The celebration of Advent is possible only to those who are troubled in soul, who know themselves to be poor and imperfect, and who look forward to something greater to come. He is, and always will be now, with us in our sin, in our suffering, and at our death. We are no longer alone. {Dietrich Bonhoeffer}
How can it be that Advent—these sparse days given to grieving prophets and a hard reckoning with our dire predicament—has taken on a measure of kitsch alongside Elf on the Shelf? Advent is ache and silence. Advent is for poor fools who’ve crashed into the end of the line. Yet we’ve somehow arrived at Advent bougie. The Powers of Enterprise have proven they can employ absolutely anything in the service of the holiday blitzkrieg.
In October, I walked through a department store’s cosmetics menagerie and bumped into a 7-foot banner promoting a high priced Advent calendar where, each day, you open the little box and receive a glossy lip balm or wrinkle-vanishing cream or glow drops. And the religious industry matches, with the avalanche of glossy Advent product, the press to maximize the Advent season, the pressure to make sure we do Advent “right.” We Christians are adept at bludgeoning flat every ounce of mystery.
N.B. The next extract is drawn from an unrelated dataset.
Simulation summary

With CCSD(T)//PBE0-D3(BJ), we obtain for the gas-phase reaction Rh(EtCp)(chd) + H2 → RhH(chd) + EtCpH (chd: 1,3-cyclohexadiene) (remark: not checked against measurements) a reaction enthalpy ΔH_r at T = 298 K of 259.3 kJ mol⁻¹. Calculations on polar orthorhombic (Pca21) ZrO2 (-2% biaxial strain in the (011) plane of the film) with HSE06 on r2SCAN+rVV10 geometries (remark: not checked against measurements) yield a computed bandgap energy of 5.6 eV. Calculations on the decomposition of SiHOH* into SiOH* and H* over the Mo/Si-terminated (110) facet of MoSi2 in its tetragonal phase with harmonic transition-state theory on optB88-vdW//rev-vdW-DF2 (remark: the same calculation in rev-vdW-DF2 missed its lab check on barriers) yield a log10 of the forward rate constant in s⁻¹ at 200 °C of 7.0, a log10 of the forward rate constant in s⁻¹ at 300 °C of 8.1, a log10 of the forward rate constant in s⁻¹ at 400 °C of 8.9 and a base-10 logarithm of the per-site reverse rate constant in s⁻¹ at 300 °C and unit coverages of 8.1. With HSE06 on r2SCAN geometries, we obtain for a Ga atom (bonded to 4 O; to 5 O without the defect; 2.36 Å from the defect) at an O vacancy holding two H (charge 0; as two H on metals; the missing O was bonded to 2 In and 2 Ga; nearest metals Ga at 1.8 Å, In at 2.1 Å, Ga at 2.4 Å, In at 2.5 Å and In at 3.6 Å) in melt-quenched amorphous InGaZnO4 (quench rate 270 K/ps) (remark: such values missed their lab check; a learned potential made the glass) a ⁷¹Ga quadrupolar coupling constant C_Q of -15.7 MHz. With PBEsol ΔSCF on r2SCAN+rVV10 geometries, we obtain for a C atom (in CH3Zn; bonded to 3 H and Zn) of reacted ZnMe2 (split into CH3Zn (on Si) and CH3 (on Si)) on H/Si(100)-(2×1) (1 ML, one H per dimer atom) (θ = 0.85 nm⁻²) (remark: its lab check passed, but had no case like this; other products may be lower; a charge-transfer final state, so the main line may lie higher) a BE(C 1s) relative to E_vac of the surface prior to adsorption (single-line experimental calibration) of 288.63 eV. With DD-RSH-CAM, we obtain for a Mn dopant on a Mo site in molybdenite (moly disulfide) [P63/mmc] (remark: less sure for a partly filled d or f shell; this method missed its lab check) a (-/2-) thermodynamic transition level above the valence band edge of 1.14 eV and a (-/2-) thermodynamic transition level below the conduction band edge of 0.32 eV. Calculations on the reaction Hf(OtBu)4 → C16H35HfO4* + H* (by C-H scission; Hf(OtBu)4 = tetrakis(tert-butoxo)hafnium) at a full inhibitor layer of butanethiol (bound by BuSH → C4H9* + S* + ½ H2; 2.7 per nm²), less one molecule per cell, on bare W(110) (1.48 nm² cell) with r2SCAN+rVV10 yield a Bader charge on the reacting W atom in the transition state of 0.28 e, a Bader charge on the reacting C atom in the transition state of -0.26 e and a Bader charge on the reacting H atom in the transition state of -0.13 e. With DFT-r2SCAN, we obtain for an O atom (bonded to 1 In, 1 Ga and 2 Zn at 1.86 to 2.19 Å) in In-Ga-Zn oxide (amorphous, 1:3:6 metal atomic ratio) (quenched, defect-free, sample ID 4) (remark: such values missed their lab check; a learned potential made the glass) a ¹⁷O QCC (C_Q) of 3.56 MHz and a η (EFG) of 0.43. Calculations on La substituting for Hf paired with an O vacancy at the 180° domain wall on (010) in polar orthorhombic (Pca2₁) Hf0.5Zr0.5O2 (unchanged tetragonal pattern, no offset of the polar layers, alternating (001) cation layers, defect complex of charge +1 at (0, 0, 0) and (0.25, -0.25, 0.25) in the nonpolar parent's unit cell, 3-coordinated O site, one complex per 53 Å² of domain wall) with r2SCAN+rVV10 (remark: the defect changes its form as the wall passes) yield a d_min(La) at the lowest-energy domain-wall site of 2.33 angstrom and a q_Bader(La) at the most stable domain-wall site of 2.15 e. Calculations on RhF6 adsorbed on Rh(111) with r2SCAN+rVV10//rev-vdW-DF2 (remark: the same calculation in rev-vdW-DF2 missed its lab check; the energy of spin polarization is rev-vdW-DF2's; the slab's lower magnetic state isn't used) yield a ΔE_ads (negative for stable adsorption) of -4.72 eV and an energy of formation from Rh(s), HF(g) and H2(g) of 2.58 eV. Calculations on hexagonal 4H-AgNbO3 (relaxed to zero stress) with DFT-PBEsol (remark: not checked against measurements; the 4H hexagonal cell's phonons weren't tested) yield an energy above the perovskite phase of 273.6 meV per formula unit. With PBEsol ΔSCF on HSE06 geometries, we obtain for a Si atom (bonded to 1 O at 1.66 Å, 2 Si at 2.38 to 2.44 Å and 1 Ge at 2.40 Å; 0.7 Å into the Si0.5Ge0.5 from the interface) in a stack of SiO2 on relaxed Si0.5Ge0.5(001) (remark: atoms' shifts narrowly missed their lab check; one small model of the interface; the alloy is an ordered stand-in; the frozen core made Si's shifts 12% too large in test molecules) a ΔBE(Si 2p) vs. the Si0.5Ge0.5 interior mean of 0.83 eV, an initial-state contribution to the Si 2p core-level shift relative to the mean line inside the Si0.5Ge0.5 of 0.53 eV and a Si 2p final-state shift vs. the mean BE inside the Si0.5Ge0.5 layer of 0.30 eV.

The truth is I believe in taking any opportunity to revel in whatever season’s available (Christian or not), and most of us (those pulling the strings for dollars excepted) are doing the best we know to find hope and goodness. And I’m confident if we follow the scent, even sometimes going the wrong way like the fox, we’ll eventually run headlong into grace.
However, I won’t let go of how Advent is for the helpless, the heartbroken, the world-weary. Advent is for those who have no words, no capacity, to name how sorrow or regret or evil has shattered their lives, shattered their families. Advent is for the dying, for the bewildered, for the silenced, for those heavy with shame or despair. Advent, writes Fleming Rutledge, “bids us take a fearless inventory of the darkness.” In Advent, we face what’s terrifying, crushing, and harsh, owning how we are helpless to concoct any remedy. And our attempt to manufacture a breathless, sunny-side-up spirituality is dishonest and at any rate, provides no genuine help.
Advent meets us in our grief over a child, in our silent despair over a stack of past due bills. Advent moves among the abandoned innocent in Gaza. And if our Advent doesn’t land amid every human struggle and misery, then it’s no Advent at all.
These truths stand fast because Advent is about God. The season is not centered on self-discipline or concocting a slate of new practices to mark Christmas-before-Christmas. In Advent, our job is important but minimal: stay awake and watchful and do our best to hold on til help comes. We’re responsible, but not for much. God’s the actor, the Savior, the one who “delivers us out of all our terror and saves us from our troubles.” It is God “who shines on those who dwell in darkness and the shadow of death,” God who “dispels the shadows of the night and turns our darkness into light.”
We don’t go looking for sadness—there’s plenty, and it eventually finds each of us. Sometimes, our work is to recognize how there’s a riot of joy and happiness too, everywhere. Yet Advent is where we enact the faith and courage to acknowledge anguish wherever it appears. Then we hold out our flickering flame to God, the one who bows low and tends to troubled souls.




"We Christians are adept at bludgeoning flat every ounce of mystery."
Word.
In Advent, our job is minimal: stay awake and watchful and do our best to hold on til help comes. We’re responsible, but not for much.
Thank you, Winn. We needed this to be written.